There's a lot of talk about Friday the 13th defining the slasher “rules”, mainly by people who have brought into the whole BS about slashers being formulaic, and for sure you can discern some readily apparent “rules” if you want to stretch the point. The only problem with doing this is the rules get tossed out with the blood bath even in later F13th movies. Don't get me started on Carol J. Clover's complete shoot from the hip “final girl” that came from an overtly pre-determined feminist angle that amounts to nothing more then propaganda. Sure it has launched a thousand sound bites but as we'll find in later F13th movies the concept of the “final girl” doesn't even hold sway in a core slasher franchise. But what the heck, F13th apparently defined the rules for the slasher genre, even though those “rules” didn't necessary apply to even this franchise from the second movie onward! Once again proof positive that supporters of mundane horror outlets don't actually apply any analysis to the genre they apparently support. Through the course of these reviews and a series of essays on the slasher phenomia I hope to dispel a lot of false assumptions about this sub-genre. Guess I'll be watching a hell of a lot more slasher than Ms Clover deemed sufficient for her orderly and self important University paper.

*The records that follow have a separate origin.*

amorphous Dy2Si2O7 on GaN by ML-r2SCAN with hybrid band edges (remark: a learned potential made the glass; this method failed a lab check; 4f levels left out) => conduction-band offset (Dy2Si2O7 minus GaN) 2.8 eV
CaZr10NiGe11 (space group P4/nmm, #129) by ML-DFT (r2SCAN) => E_f -0.8 eV/atom
Li3Be4Al4AgSe12 (space group P21, #4) by ML-hybrid DFT (HSE06) => predicted VBM–CBM gap 3.9 eV
Zn5O9 (space group P-1, #2), (121) facet by ML-r2SCAN+U+rVV10 => specific surface energy 0.9 J m⁻²
Cs2KPd3F12 (space group C2, #5) by ML-DFT (r2SCAN) => optical permittivity ε_opt 3.7
gallium(III) telluride (Ga2Te3) (space group Cmc21, #36) by ML-hybrid DFT (HSE06) => predicted VBM–CBM gap 1.2 eV
iridium (Ir) (space group Fm-3m, #225), dilute Ac impurity by ML-DFT (r2SCAN) => enthalpy of dissolution of the solute from its elemental form 3.1 eV
DyMoO4Cl (space group C2/m, #12) by ML-hybrid DFT (HSE06) => optical permittivity ε_opt 3.3
K8Cd3Si3NiSb5As4 (space group P-1, #2), temperature: 300 by ML-r2SCAN+rVV10 => average LTC at room temperature excluding isotope scattering, from r2SCAN Boltzmann transport calculations 0.6 W/m·K
HfAlSiOxNy glass (Hf:Al:Si = 55:41:4, O:N = 50:50) by ML-r2SCAN+rVV10 (remark: a learned potential made the glass) => E-modulus 170 GPa
AgGaTeSe (space group Cc, #9), (010) facet, from the bulk band edges by ML-r2SCAN+rVV10 => valence band maximum below the vacuum level 5.3 eV
LiGeSc4S8 (space group Cm, #8), V_{Sc}⁰ center, Sc-rich growth conditions by ML-DFT (r2SCAN) => energy of formation 6.4 eV
ordered FeTe1.5S0.5 (space group Pm, #6), (001) facet by ML-DFT (r2SCAN) => work function Φ 4.8 eV
AlCu gate electrode on amorphous hafnium silicate, with 4.5 O/nm² at the interface by ML-DFT (r2SCAN) (remark: a learned potential made the glass; this method failed a lab check) => eWF 4.2 eV
I4/mcm Fe2B(001) on P63/mmc MoTe2(0001) by ML-r2SCAN+rVV10 with HSE06 band edges (remark: this method failed a lab check) => Schottky barrier Φn 0.4 eV
aluminum fluoride (01-12) deposited on tin dioxide (110) by ML-r2SCAN+rVV10 (remark: this method failed a lab check) => W_sep 1.3 J m⁻²
PbTe2 (space group P-3m1, #164) by ML-DFT (r2SCAN) => plasma frequency 6.0 eV
Ir2TiAl (space group Fm-3m) by ML-DFT (r2SCAN) (remark: without LO-TO splitting) => highest optical phonon frequency at Γ 317 cm⁻¹
ZnHf2Si3Ta2O16 (space group C2) by ML-hybrid DFT (HSE06) => predicted VBM–CBM gap 5.5 eV
Ga91Si9 glass by an ML model of a learned potential => density 4.6 g/cm3
amorphous Mg54Si30Y9Ta7 oxide by ML-DFT (r2SCAN) (remark: a learned potential made the glass) => formation energy per atom -3.0 eV/atom
Pb3Gd2Zr3O12 (space group Im-3m), neutral Zr vacancy, Zr-rich by ML-DFT (r2SCAN) => energy of formation 13.5 eV
β-AlGaO3/β-Al1.5Ga0.5O3 on β-Ga2O3(001) by an ML model of a dielectric-dependent hybrid with spin–orbit coupling (remark: this method failed a lab check) => valence-band offset (β-AlGaO3 minus β-Al1.5Ga0.5O3) 0.2 eV
H solute in Pd at 650 K by ML-DFT (r2SCAN) => free energy of grain boundary segregation -0.1 eV
W24N47F (space group C2, #5) by ML-r2SCANh (remark: without LO-TO splitting) => highest optical phonon frequency at Γ 1242 cm⁻¹
MgAl2SiN4 (space group I-42m, #121), Zn_{Al} center by ML-DD-RSH-CAM (remark: further charges may be stable) => (0/+) CTL above the VBM 0.8 eV
amorphous Mg54Si36Ta6Sc4 oxide by ML-DFT (r2SCAN) (remark: a learned potential made the glass) => predicted band gap including tail states 4.2 eV
ScNb2O6 (space group P42/mnm, #136) by ML-DFT (r2SCAN) => shear modulus of elasticity 98 GPa
Ta6V3In2Ir (space group P2/m, #10), v_{Ta}⁰ center, Ta-rich growth conditions by ML-DFT (r2SCAN) => energy of formation 2.1 eV
lutetium tantalate (010) covered by ErMg(111) by ML-r2SCAN+rVV10 with HSE06 band edges (remark: this method failed a lab check; 4f levels left out) => Schottky barrier Φn 0.7 eV
Li2LaCu9 (space group P4/mbm), (001) surface by ML-DFT (r2SCAN) => specific surface energy 1.1 J m⁻²
Tl4CeY3S8 (space group R-3m, #166), Tl/Y site exchange, charge: 0 by ML-r2SCAN+rVV10 => swap energy ΔE_swap for two nearby atoms 1.2 eV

Guess we should discuss the standard of acting in the movie, this is where it gets real bad. Besides a surprising casting choice of Betsy Palmer (Pamela Voorhees) and a solid performance from Adrienne King (Alice) the rest of the cast are strictly amateur hour, and yes that includes an early turn by Kevin Bacon. Guess you don't actually dial into a slasher for any concept of great Thespian turns under the spot light.

One of the real strengths of Friday the 13th is the score and Cunningham's use of it to ramp the tension in his penny dreadful. At lot of praise has quite rightly been directed to Harry Manfredini's excellent soundscape with the distinctly “ki ki ki ma ma ma” refrain that rivals the best that horror can deliver. And here I include the scores for Psycho, Halloween, The Exorcist, The Omen, and Jaws. But Cunningham also used ambient noise to devastating effect. The eerie call of the birds in the surrounding forest, the storm, and floorboard creaks, to name just a few. Cunningham’s work here remains entirely underrated and deserving of re-evaluation for mine, the Director nails his atmosphere through the use of sound.

Overall I'm not sure if “enjoyed” is the right word I would use in regards to Friday the 13th, but it does remain an interesting and entertaining movie. It's not often that you can pin point one single movie and say that movie changed the course of film making, but F13th is definitely one of those movies. Unfortunately that change was from the excellent directions the dark genre was taking on film in the 1970s to the cheese filled teen orientated epics of the 1980s that had all their fangs yanked. Sean S. Cunningham's Friday the 13th marked a move away from scaring horror audiences to trying to titillate them that would eventually give rise to the gorenography of the new century. A new breed of horror fan, term used lightly, was about to be catered for, the gorehound. They didn't care if a movie was actually good or trying to scare them, they wanted “gnarly death scenes” and a lot of blood and human suffering. The lowest common denominator was about to be catered for and still are with modern films like The Loved Ones (Australia) and Hostel coming into “fan” prominance. Friday the 13th wouldn't mean the death of the horror genre, it's a hard beast to kill thankfully, but it would once again allowed the forces of conservatism to point their fingers at the blighted genre and blame many a social ill on it. Not a bad result for a film maker out to make a quick buck on a cheap movie really.

ScaryMinds Rates this movie as ...

  A classic that somehow rises above it's issues.